Loved your entire post of Robert Burns dinner! The soup tureens & tableware are perfect! I want to make the Scottish Tart. What is “golden syrup?” Would pure maple syrup do or is it more like clear corn syrup? Thanks for your clarification!
Sorry – I should have clarified earlier. It’s a British staple, but not much found in North America, I don’t think. Here’s is a link to it on Amazon. https://www.amazon.com/Tate-Lyles-Golden-Syrup-454g/dp/B0001590BY
I see they also sell it at World Market. Lyle’s Golden Syrup – we used to love it on oatmeal in the morning as kids (or if we could sneak a spoonful out of the tin when no one was looking).
It’s closer to a corn syrup than maple syrup, so if you wanted to substitute corn syrup I think it would be just fine. It’s a small quantity in the tart, and the whisky plus dried fruit have soooo much flavour.
Enjoy the tart! And thanks for stopping by. 🙂
I made this recipe for a Burns Supper and it was a hit. However the proportion of ingredients for the filling (even after reducing a number of them by eye) was enough to fill two prebaked crusts.
The solution is to either make two crusts or lay out the dry ingredients to visually determine whether they will all fit into the 1-inch void left in the crust, complete w eggs and butter. I reckon that if you end up with 1.5 C nuts and dried fruits then 3 eggs might do. Thanks for this recipe—we will be making it again!
I think the tart tin I used was deeper than average – 1.5 to 2”. The filling went right up to the very top of the tart tin. I placed it on a rimmed baking sheet to catch any overflow (there wasn’t any; it seemed to bubble without expanding much), and I had to be very careful when sliding it into the oven.
Glad it worked out for you and sorry if you had to scramble to fit it in.
Note – I’ve amended the recipe to indicate the depth of the tart tin.
Very interesting. Do you know if this recipe was used before the 20th century. I ask because it seems very similar to recipes for a Canadian staple – Butter Tarts – except Butter Tarts typically only have raisins/currants and/or walnuts/pecans. The origins of Butter Tarts has long been debated – a lot of people seem to think it’s the Quebec Tarte Au Sucre (Sugar Tart) but the Scottish heritage is also strong in Canada. A traditional Canadian Butter Tart recipe has vinegar (keeps the filling from boiling over and also apparently keeps the sugar from crystallizing) but Tarte Au Sucre doesn’t. So I wonder if whisky in this recipe served the same purpose. LOL…maybe I’ll try whisky in my Butter Tarts instead of vinegar…tasty.
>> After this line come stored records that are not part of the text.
Relaxed structures: Cd2AsI

One point defect at a time was put into Cd2AsI: Cd-on-As antisite; As-on-I antisite. The perfect cell has 28 atoms. Its lattice was held, and the atoms relaxed.

A neutral Cd-on-As antisite in Cd2AsI (R3m), 28-atom cell, relaxed in PBEsol (VASP):
{"group": "R3", "cell": {"a": 11.852, "c": 22.545}, "sites": [["As", "9b", 0.0585, 0.2395, 0.0131], ["As", "9b", 0.1442, 0.7186, 0.3438], ["Cd", "3a", 0, 0, 0.2681], ["Cd", "3a", 0, 0, 0.4059], ["Cd", "3a", 0, 0, 0.6823], ["Cd", "9b", 0.0429, 0.2335, 0.3436], ["Cd", "9b", 0.0596, 0.2401, 0.9001], ["Cd", "9b", 0.1344, 0.7124, 0.231], ["Cd", "9b", 0.1475, 0.7271, 0.687], ["I", "3a", 0, 0, 0.8335], ["I", "9b", 0.047, 0.2451, 0.5039], ["I", "9b", 0.1365, 0.716, 0.8309]]}

A neutral As-on-I antisite in Cd2AsI (R3m), 28-atom cell, relaxed in PBEsol (VASP):
{"group": "R3", "cell": {"a": 11.852, "c": 22.545}, "sites": [["As", "3a", 0, 0, 0.1162], ["As", "3a", 0, 0, 0.6312], ["As", "9b", 0.0473, 0.2396, 0.2949], ["As", "9b", 0.1434, 0.711, 0.6324], ["Cd", "3a", 0, 0, 0.5179], ["Cd", "3a", 0, 0, 0.9976], ["Cd", "9b", 0.0381, 0.1923, 0.1828], ["Cd", "9b", 0.0504, 0.2404, 0.6415], ["Cd", "9b", 0.1441, 0.713, 0.9794], ["Cd", "9b", 0.1472, 0.7131, 0.5193], ["I", "9b", 0.0467, 0.2372, 0.7888], ["I", "9b", 0.14, 0.7104, 0.1233]]}

Relaxed crystal structures

Cs2CrI4 (P4/mmm), relaxed in r2SCAN:
{"group": "P4/mmm", "cell": {"a": 8.625, "c": 5.006}, "sites": [["Cs", "2e", 0, 0.5, 0.5], ["Cr", "1a", 0, 0, 0], ["I", "4j", 0.2246, 0.2246, 0]]}

CsCrCl3 (I4/mmm), relaxed in r2SCAN:
{"group": "I4/mmm", "cell": {"a": 6.63, "c": 36.328}, "sites": [["Cs", "4e", 0, 0, 0.2306], ["Cr", "2a", 0, 0, 0], ["Cr", "2b", 0, 0, 0.5], ["Cl", "4d", 0, 0.5, 0.25], ["Cl", "8h", 0.25, 0.25, 0]]}

CsCrCl3 (I4/mcm), relaxed in r2SCAN:
{"group": "I4/mcm", "cell": {"a": 7.174, "c": 10.044}, "sites": [["Cs", "4a", 0, 0, 0.25], ["Cr", "4d", 0, 0.5, 0], ["Cl", "4b", 0, 0.5, 0.25], ["Cl", "8h", 0.2406, 0.7406, 0]]}

CsCrF3 (I4/mcm), relaxed in r2SCAN:
{"group": "I4/mcm", "cell": {"a": 6.466, "c": 8.079}, "sites": [["Cs", "4a", 0, 0, 0.25], ["Cr", "4d", 0, 0.5, 0], ["F", "4b", 0, 0.5, 0.25], ["F", "8h", 0.2137, 0.7137, 0]]}

CsCrCl2F (P3121), relaxed in r2SCAN:
{"group": "P3_121", "cell": {"a": 6.882, "c": 8.462}, "sites": [["Cs", "3b", 0.3199, 0, "5/6"], ["Cr", "3a", 0.2673, 0, "1/3"], ["F", "3b", 0.8854, 0, "5/6"], ["Cl", "6c", 0.5918, 0.1399, 0.4967]]}

CsCrBr2Cl (P3121), relaxed in r2SCAN:
{"group": "P3_121", "cell": {"a": 7.408, "c": 9.067}, "sites": [["Cs", "3b", 0.3313, 0, "5/6"], ["Cr", "3a", 0.3165, 0, "1/3"], ["Cl", "3b", 0.8427, 0, "5/6"], ["Br", "6c", 0.6569, 0.1586, 0.5035]]}

CsCrICl2 (I4/mcm), relaxed in r2SCAN:
{"group": "I4/mcm", "cell": {"a": 7.488, "c": 11.219}, "sites": [["Cs", "4a", 0, 0, 0.25], ["Cr", "4d", 0, 0.5, 0], ["I", "4b", 0, 0.5, 0.25], ["Cl", "8h", 0.2251, 0.7251, 0]]}

Cs2MnCrO4 (I-4), relaxed in PBE:
{"group": "I-4", "cell": {"a": 6.063, "c": 8.288}, "sites": [["Cs", "2b", 0, 0, 0.5], ["Cs", "2d", 0, 0.5, 0.75], ["Mn", "2a", 0, 0, 0], ["Cr", "2c", 0, 0.5, 0.25], ["O", "8g", 0.0728, 0.2684, 0.1288]]}

CsFeCrO4 (P63), relaxed in PBE:
{"group": "P6_3", "cell": {"a": 5.673, "c": 9.439}, "sites": [["Cs", "2a", 0, 0, 0.25], ["Fe", "2b", "1/3", "2/3", 0.0638], ["Cr", "2b", "1/3", "2/3", 0.4472], ["O", "2b", "1/3", "2/3", 0.2641], ["O", "6c", 0.6032, 0.586, 0.0058]]}

CsFeCrO4 (I-4), relaxed in PBE:
{"group": "I-4", "cell": {"a": 5.854, "c": 8.267}, "sites": [["Cs", "2d", 0, 0.5, 0.75], ["Fe", "2a", 0, 0, 0], ["Cr", "2c", 0, 0.5, 0.25], ["O", "8g", 0.0304, 0.2609, 0.1295]]}

Cs2MnCrO4 (C2221), relaxed in PBE:
{"group": "C222_1", "cell": {"a": 8.633, "b": 8.653, "c": 8.294}, "sites": [["Cs", "4a", 0.7127, 0, 0], ["Cs", "4b", 0, 0.7855, 0.25], ["Mn", "4b", 0, 0.2227, 0.25], ["Cr", "4a", 0.2776, 0, 0], ["O", "8c", 0.1607, 0.0863, 0.1521], ["O", "8c", 0.3971, 0.1465, 0.9149]]}

CsFeCrO4 (P31c), relaxed in PBE:
{"group": "P31c", "cell": {"a": 5.679, "c": 9.437}, "sites": [["Cs", "2a", 0, 0, 0.25], ["Fe", "2b", "1/3", "2/3", 0.0642], ["Cr", "2b", "1/3", "2/3", 0.4477], ["O", "2b", "1/3", "2/3", 0.2645], ["O", "6c", 0.6021, 0.5851, 0.0061]]}

CsFeCrO4 (P63), relaxed in r2SCAN:
{"group": "P6_3", "cell": {"a": 5.59, "c": 9.399}, "sites": [["Cs", "2a", 0, 0, 0.25], ["Fe", "2b", "1/3", "2/3", 0.0617], ["Cr", "2b", "1/3", "2/3", 0.445], ["O", "2b", "1/3", "2/3", 0.2605], ["O", "6c", 0.6127, 0.5982, 0.0038]]}
Relaxed structures: SiGe7

A uniaxial stress strained SiGe7 along [0001]. Positive strain is tensile. The atoms and the rest of the lattice relaxed, so that the only stress is the imposed one.

SiGe7 (P3m1), -1.5% uniaxial strain along [0001], relaxed in PBEsol (GPAW):
{"group": "P3m1", "cell": {"a": 4.001, "c": 12.882}, "sites": [["Ge", "1a", 0, 0, 0.4051], ["Ge", "1a", 0, 0, 0.5939], ["Ge", "1a", 0, 0, 0.9093], ["Ge", "1b", "1/3", "2/3", 0.1518], ["Ge", "1b", "1/3", "2/3", 0.3428], ["Ge", "1c", "2/3", "1/3", 0.6562], ["Ge", "1c", "2/3", "1/3", 0.8467], ["Si", "1a", 0, 0, 0.0941]]}

SiGe7 (P3m1), -3% uniaxial strain along [0001], relaxed in PBEsol (GPAW):
{"group": "P3m1", "cell": {"a": 4.015, "c": 12.686}, "sites": [["Ge", "1a", 0, 0, 0.4041], ["Ge", "1a", 0, 0, 0.5945], ["Ge", "1a", 0, 0, 0.9088], ["Ge", "1b", "1/3", "2/3", 0.1509], ["Ge", "1b", "1/3", "2/3", 0.3436], ["Ge", "1c", "2/3", "1/3", 0.6554], ["Ge", "1c", "2/3", "1/3", 0.8476], ["Si", "1a", 0, 0, 0.0952]]}

SiGe7 (P3m1), -4.5% uniaxial strain along [0001], relaxed in PBEsol (GPAW):
{"group": "P3m1", "cell": {"a": 4.028, "c": 12.49}, "sites": [["Ge", "1a", 0, 0, 0.4036], ["Ge", "1a", 0, 0, 0.5954], ["Ge", "1a", 0, 0, 0.9078], ["Ge", "1b", "1/3", "2/3", 0.15], ["Ge", "1b", "1/3", "2/3", 0.3444], ["Ge", "1c", "2/3", "1/3", 0.6546], ["Ge", "1c", "2/3", "1/3", 0.8484], ["Si", "1a", 0, 0, 0.0958]]}

SiGe7 (P3m1), -4.5% uniaxial strain along [0001], other dimensions held, relaxed in PBEsol (GPAW):
{"group": "P3m1", "cell": {"a": 3.992, "c": 12.49}, "sites": [["Ge", "1a", 0, 0, 0.4036], ["Ge", "1a", 0, 0, 0.5949], ["Ge", "1a", 0, 0, 0.9083], ["Ge", "1b", "1/3", "2/3", 0.1504], ["Ge", "1b", "1/3", "2/3", 0.344], ["Ge", "1c", "2/3", "1/3", 0.6549], ["Ge", "1c", "2/3", "1/3", 0.848], ["Si", "1a", 0, 0, 0.0958]]}
Relaxed structures: CeSiO4

Films of CeSiO4 were cut with (100) or (110) faces. Each has the bulk's composition, and bare surfaces. The in-plane lattice was held at the bulk's, and all atoms relaxed.

CeSiO4 (I41/amd), relaxed in r2SCAN (VASP):
{"group": "I4_1/amd", "origin": 2, "cell": {"a": 6.989, "c": 6.242}, "sites": [["Ce", "4b", 0, 0.25, 0.375], ["O", "16h", 0, 0.0709, 0.7067], ["Si", "4a", 0, 0.25, 0.875]]}

The (100) surface of CeSiO4 (I41/amd), 10.5 Å film, relaxed in r2SCAN (VASP):
36
Lattice="6.989 0 0 0 6.242 0 0 0 22.4896" pbc="T T F"
O 3.495 5.073 6.587
O 0 5.851 6.587
O 2.261 1.098 7.638
O 4.728 1.098 7.638
O 1.234 3.584 7.638
O 5.755 3.584 7.638
Si 3.495 0.018 7.691
Si 0 4.663 7.691
Ce 0 1.44 7.777
Ce 3.495 3.242 7.777
O 3.495 5.292 9.036
O 0 5.632 9.036
O 0 2.037 9.984
O 3.495 2.645 9.984
O 2.239 0.546 11.245
O 4.751 0.546 11.245
Si 3.495 1.595 11.245
Si 0 3.086 11.245
O 1.256 4.136 11.245
O 5.733 4.136 11.245
Ce 3.495 4.73 11.245
Ce 0 6.194 11.245
O 0 2.037 12.506
O 3.495 2.645 12.506
O 3.495 5.292 13.454
O 0 5.632 13.454
Ce 0 1.44 14.712
Ce 3.495 3.242 14.712
Si 3.495 0.018 14.798
Si 0 4.663 14.798
O 2.261 1.098 14.851
O 4.728 1.098 14.851
O 1.234 3.584 14.851
O 5.755 3.584 14.851
O 3.495 5.073 15.902
O 0 5.851 15.902

The (100) surface of CeSiO4 (I41/amd), 10.5 Å film, relaxed in PBEsol (VASP):
36
Lattice="6.978 0 0 0 6.2233 0 0 0 22.4896" pbc="T T F"
O 3.489 5.042 6.585
O 0 5.849 6.585
O 2.253 1.104 7.643
O 4.725 1.104 7.643
O 1.236 3.563 7.643
O 5.742 3.563 7.643
Si 3.489 0.014 7.693
Si 0 4.653 7.693
Ce 0 1.442 7.788
Ce 3.489 3.225 7.788
O 3.489 5.263 9.044
O 0 5.628 9.044
O 0 2.021 9.981
O 3.489 2.646 9.981
O 2.228 0.533 11.245
O 4.75 0.533 11.245
Si 3.489 1.589 11.245
Si 0 3.079 11.245
O 1.261 4.134 11.245
O 5.717 4.134 11.245
Ce 3.489 4.716 11.245
Ce 0 6.175 11.245
O 0 2.021 12.509
O 3.489 2.646 12.509
O 3.489 5.263 13.445
O 0 5.628 13.445
Ce 0 1.442 14.702
Ce 3.489 3.225 14.702
Si 3.489 0.014 14.797
O 2.253 1.104 14.846
O 4.725 1.104 14.846
O 1.236 3.563 14.846
O 5.742 3.563 14.846
Si 0 4.653 14.797
O 3.489 5.042 15.904
O 0 5.849 15.904

The (100) surface of CeSiO4 (I41/amd), 10.5 Å film, relaxed in HSE06 (VASP):
36
Lattice="6.9586 0 0 0 6.1938 0 0 0 22.4896" pbc="T T F"
O 3.479 5.011 6.613
O 0 5.828 6.613
O 2.251 1.097 7.646
O 4.708 1.097 7.646
O 1.229 3.548 7.646
O 5.73 3.548 7.646
Si 3.479 0.018 7.703
Si 0 4.628 7.703
Ce 0 1.426 7.796
Ce 3.479 3.219 7.796
O 3.479 5.244 9.048
O 0 5.595 9.048
O 0 2.008 9.991
O 3.479 2.637 9.991
O 2.229 0.532 11.245
O 4.729 0.532 11.245
Si 3.479 1.584 11.245
Si 0 3.061 11.245
O 1.25 4.114 11.245
O 5.708 4.114 11.245
Ce 3.479 4.697 11.245
Ce 0 6.142 11.245
O 0 2.008 12.499
O 3.479 2.637 12.499
O 3.479 5.244 13.442
O 0 5.595 13.442
Ce 0 1.426 14.694
Ce 3.479 3.219 14.694
Si 3.479 0.018 14.787
O 2.251 1.097 14.844
O 4.708 1.097 14.844
O 1.229 3.548 14.844
O 5.73 3.548 14.844
Si 0 4.628 14.787
O 3.479 5.011 15.877
O 0 5.828 15.877

The (110) surface of CeSiO4 (I41/amd), 9.9 Å film, relaxed in r2SCAN (VASP):
24
Lattice="5.845 0.0038 0 -2.5154 5.276 0 0 0 22.1773" pbc="T T F"
O 1.218 0.707 6.468
O 2.111 4.573 6.468
Si 0 0 7.304
Ce 1.665 2.64 7.43
O -0.347 1.345 8.217
O 3.677 3.935 8.217
O 2.682 1.366 8.981
O 0.648 3.914 8.981
Ce -1.258 2.638 9.849
Si 2.922 0.002 9.858
O 4.219 0.439 10.746
O -0.889 4.841 10.746
O 0.369 2.203 11.432
O 2.961 3.077 11.432
Ce 0 0 12.328
Si 1.665 2.64 12.32
O 1.905 1.276 13.196
O 1.424 4.004 13.196
O 4.934 1.296 13.96
O -1.605 3.983 13.96
Ce 2.922 0.002 14.747
Si -1.258 2.638 14.873
O 3.369 1.935 15.709
O -0.04 3.345 15.709

Relaxed structures: TiAl3

Films of TiAl3 with (100) faces were cut to different thicknesses. Each has the bulk's composition, and bare surfaces. The in-plane lattice was held at the bulk's, and all atoms relaxed.

The (100) surface of TiAl3 (I4/mmm), 9.5 Å film, relaxed in PBEsol (VASP):
20
Lattice="8.5469 0 0 0 3.8177 0 0 0 20.6356" pbc="T T F"
Al 2.172 0 6.446
Al 6.375 0 6.446
Al 0 1.909 6.537
Ti 4.273 1.909 6.495
Ti 0 0 8.434
Al 4.273 0 8.384
Al 2.134 1.909 8.373
Al 6.412 1.909 8.373
Al 2.143 0 10.318
Al 6.404 0 10.318
Al 0 1.909 10.318
Ti 4.273 1.909 10.318
Ti 0 0 12.202
Al 4.273 0 12.252
Al 2.134 1.909 12.262
Al 6.412 1.909 12.262
Al 0 1.909 14.098
Ti 4.273 1.909 14.14
Al 2.172 0 14.19
Al 6.375 0 14.19

Relaxed surfaces of LaCoGe (P4/nmm)

Miller indices refer to the conventional cell with roughly a = 4.2 Å, c = 7.0 Å. A slab's termination, or an adsorbate's site, needn't be the most stable one. Unless it was free, the lattice is the bulk crystal's, which may come from another functional.

A (001) slab (16 Co, 16 Ge and 16 La atoms), relaxed in r2SCAN:
48
Lattice="6.1123 0 0 0 12.1919 0 0 0 26.6016" pbc="T T F"
La 4.584 0 7.854
La 1.528 3.048 7.898
La 4.584 6.096 7.854
La 1.528 9.144 7.898
Ge 1.528 0 8.662
Ge 4.584 3.048 8.689
Ge 1.528 6.096 8.662
Ge 4.584 9.144 8.689
Co 0 1.476 9.897
Co 3.056 1.476 9.897
Co 0 4.62 9.897
Co 3.056 4.62 9.897
Co 0 7.572 9.897
Co 3.056 7.572 9.897
Co 0 10.715 9.897
Co 3.056 10.715 9.897
Ge 4.584 0 11.137
Ge 1.528 3.048 11.126
Ge 4.584 6.096 11.137
Ge 1.528 9.144 11.126
La 1.528 0 11.987
La 4.584 3.048 11.971
La 1.528 6.096 11.987
La 4.584 9.144 11.971
La 4.584 0 14.615
La 1.528 3.048 14.63
La 4.584 6.096 14.615
La 1.528 9.144 14.63
Ge 1.528 0 15.465
Ge 4.584 3.048 15.476
Ge 1.528 6.096 15.465
Ge 4.584 9.144 15.476
Co 0 1.476 16.705
Co 3.056 1.476 16.705
Co 0 4.62 16.705
Co 3.056 4.62 16.705
Co 0 7.572 16.705
Co 3.056 7.572 16.705
Co 0 10.715 16.705
Co 3.056 10.715 16.705
Ge 4.584 0 17.94
Ge 1.528 3.048 17.913
Ge 4.584 6.096 17.94
Ge 1.528 9.144 17.913
La 1.528 0 18.747
La 4.584 3.048 18.704
La 1.528 6.096 18.747
La 4.584 9.144 18.704

Relaxed point defects in Ru3Mo (P63/mmc)

Each is one defect in a periodic cell, named by the atoms that it adds and removes. Nearby atoms may have rearranged, and its site needn't be the most stable one. Unless it was free, the lattice is the bulk crystal's, which may come from another functional.

One Mo vacancy (Mo11Ru36), relaxed in r2SCAN:
47
Lattice="8.1931 4.7303 0 -8.1931 4.7303 0 2.731 4.7303 8.6502" pbc="T T T"
Mo 2.731 7.884 1.046
Ru -2.727 3.164 1.07
Ru 2.727 3.164 1.092
Ru -6.839 5.517 1.07
Ru -4.104 5.523 1.081
Ru -1.372 5.51 1.092
Ru 1.372 5.51 1.07
Ru 4.104 5.523 1.081
Ru 6.839 5.517 1.092
Mo -2.731 7.884 1.116
Ru 0 7.876 1.081
Ru -1.303 3.9 3.191
Ru 1.298 3.909 3.191
Ru 4.103 3.953 3.247
Mo -5.459 6.308 3.246
Ru -2.744 6.307 3.247
Mo -0.003 6.309 3.246
Ru 2.736 6.306 3.24
Mo 5.461 6.303 3.246
Ru 8.198 6.382 3.191
Ru -1.359 8.661 3.247
Ru 1.362 8.668 3.24
Ru 4.095 8.677 3.24
Mo 2.731 7.884 5.273
Ru -1.362 5.501 5.364
Ru 1.383 5.508 5.406
Ru 4.083 5.53 5.449
Ru -5.479 7.89 5.364
Mo -2.731 7.884 5.406
Ru 0.017 7.89 5.449
Ru 5.462 7.905 5.406
Ru 1.348 10.239 5.406
Ru 4.094 10.231 5.449
Ru -1.352 10.261 5.364
Mo 8.193 7.884 5.54
Mo -0.003 6.308 7.567
Mo 5.463 6.303 7.567
Ru 2.726 6.382 7.622
Ru 1.433 8.639 7.622
Ru 4.034 8.631 7.622
Ru -4.103 8.661 7.566
Ru -1.372 8.683 7.566
Ru 6.829 8.677 7.572
Ru 9.562 8.668 7.572
Ru -0.005 11.036 7.572
Mo 2.734 11.04 7.567
Ru 5.475 11.037 7.566

One Ru vacancy (Mo12Ru35), relaxed in r2SCAN:
47
Lattice="8.1931 4.7303 0 -8.1931 4.7303 0 2.731 4.7303 8.6502" pbc="T T T"
Ru -2.736 3.154 1.066
Mo -0.014 3.175 1.083
Ru -6.819 5.52 1.082
Ru -4.105 5.52 1.08
Ru -1.36 5.513 1.081
Ru 1.367 5.5 1.082
Ru 4.095 5.5 1.081
Ru 6.822 5.513 1.081
Mo -2.718 7.906 1.079
Ru 0.005 7.884 1.097
Mo 2.731 7.91 1.081
Ru -1.372 3.944 3.243
Ru 1.395 3.939 3.224
Ru 4.065 3.94 3.224
Mo -0.01 6.319 3.25
Ru 2.73 6.311 3.232
Mo 5.47 6.324 3.246
Ru 8.204 6.313 3.233
Ru -1.36 8.677 3.248
Ru 4.099 8.673 3.244
Mo -5.46 6.328 3.257
Ru -2.741 6.308 3.252
Ru 1.369 8.674 3.251
Ru -1.366 5.507 5.423
Ru 1.366 5.507 5.39
Ru 4.109 5.503 5.399
Ru -5.463 7.883 5.421
Mo -2.738 7.886 5.39
Ru 0 7.885 5.406
Mo 2.738 7.886 5.423
Ru 5.463 7.883 5.392
Mo 8.193 7.897 5.406
Ru 4.085 10.234 5.414
Ru -1.37 10.251 5.417
Ru 1.37 10.251 5.396
Mo 0.01 6.319 7.563
Ru 2.741 6.308 7.561
Mo 5.46 6.328 7.556
Ru -4.099 8.673 7.568
Ru -1.369 8.674 7.562
Ru 1.36 8.677 7.565
Ru 4.128 8.671 7.589
Ru 6.798 8.67 7.588
Ru 9.565 8.675 7.57
Ru -0.011 11.043 7.58
Ru 5.463 11.042 7.581
Mo 2.723 11.055 7.567
Relaxed structures: C

A second layer was laid on a sheet of pure C, in different stackings. The atoms and the in-plane lattice relaxed, and the threefold axis kept the layers from sliding.

A sheet of C, relaxed in rev-vdW-DF2 (Quantum ESPRESSO):
2
Lattice="-2.4648 0 0 1.2324 -2.1346 0 0 0 13" pbc="T T F"
C 0 -1.423 6.5
C 0 0 6.5

A sheet of C, two layers, parallel, C over C, relaxed in rev-vdW-DF2 (Quantum ESPRESSO):
4
Lattice="-2.4649 0 0 1.2324 -2.1346 0 0 0 16.4" pbc="T T F"
C 0 -1.423 6.411
C 0 0 6.411
C 0 -1.423 9.989
C 0 0 9.989

A sheet of C, two layers, parallel, C over C, relaxed in LDA (CP2K):
4
Lattice="-2.4454 0 0 1.2227 -2.1178 0 0 0 16.4" pbc="T T F"
C 0 -1.412 6.42
C 0 0 6.42
C 0 -1.412 9.98
C 0 0 9.98

A sheet of C, two layers, parallel, C over a hollow, relaxed in rev-vdW-DF2 (Quantum ESPRESSO):
4
Lattice="-2.465 0 0 1.2325 -2.1347 0 0 0 16.4" pbc="T T F"
C 0 -1.423 6.523
C 0 0 6.524
C -1.232 -0.712 9.877
C 0 0 9.876

A sheet of C, two layers, parallel, C over a hollow, relaxed in LDA (CP2K):
4
Lattice="-2.4454 0 0 1.2227 -2.1178 0 0 0 16.4" pbc="T T F"
C 0 -1.412 6.559
C 0 0 6.56
C -1.223 -0.706 9.841
C 0 0 9.84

I believe the recipe is quite old – 16th or 17th century. And interesting that you should ask about it relative to butter tarts! I’m Canadian, so I have a good notion of what you have in mind. Scottish tart is more fruit-dense than a butter tart. It’s almost halfway between a butter tart and a fruitcake. It’s not runny (even though the filling is liquidy going in). And the whisky does make it delicious.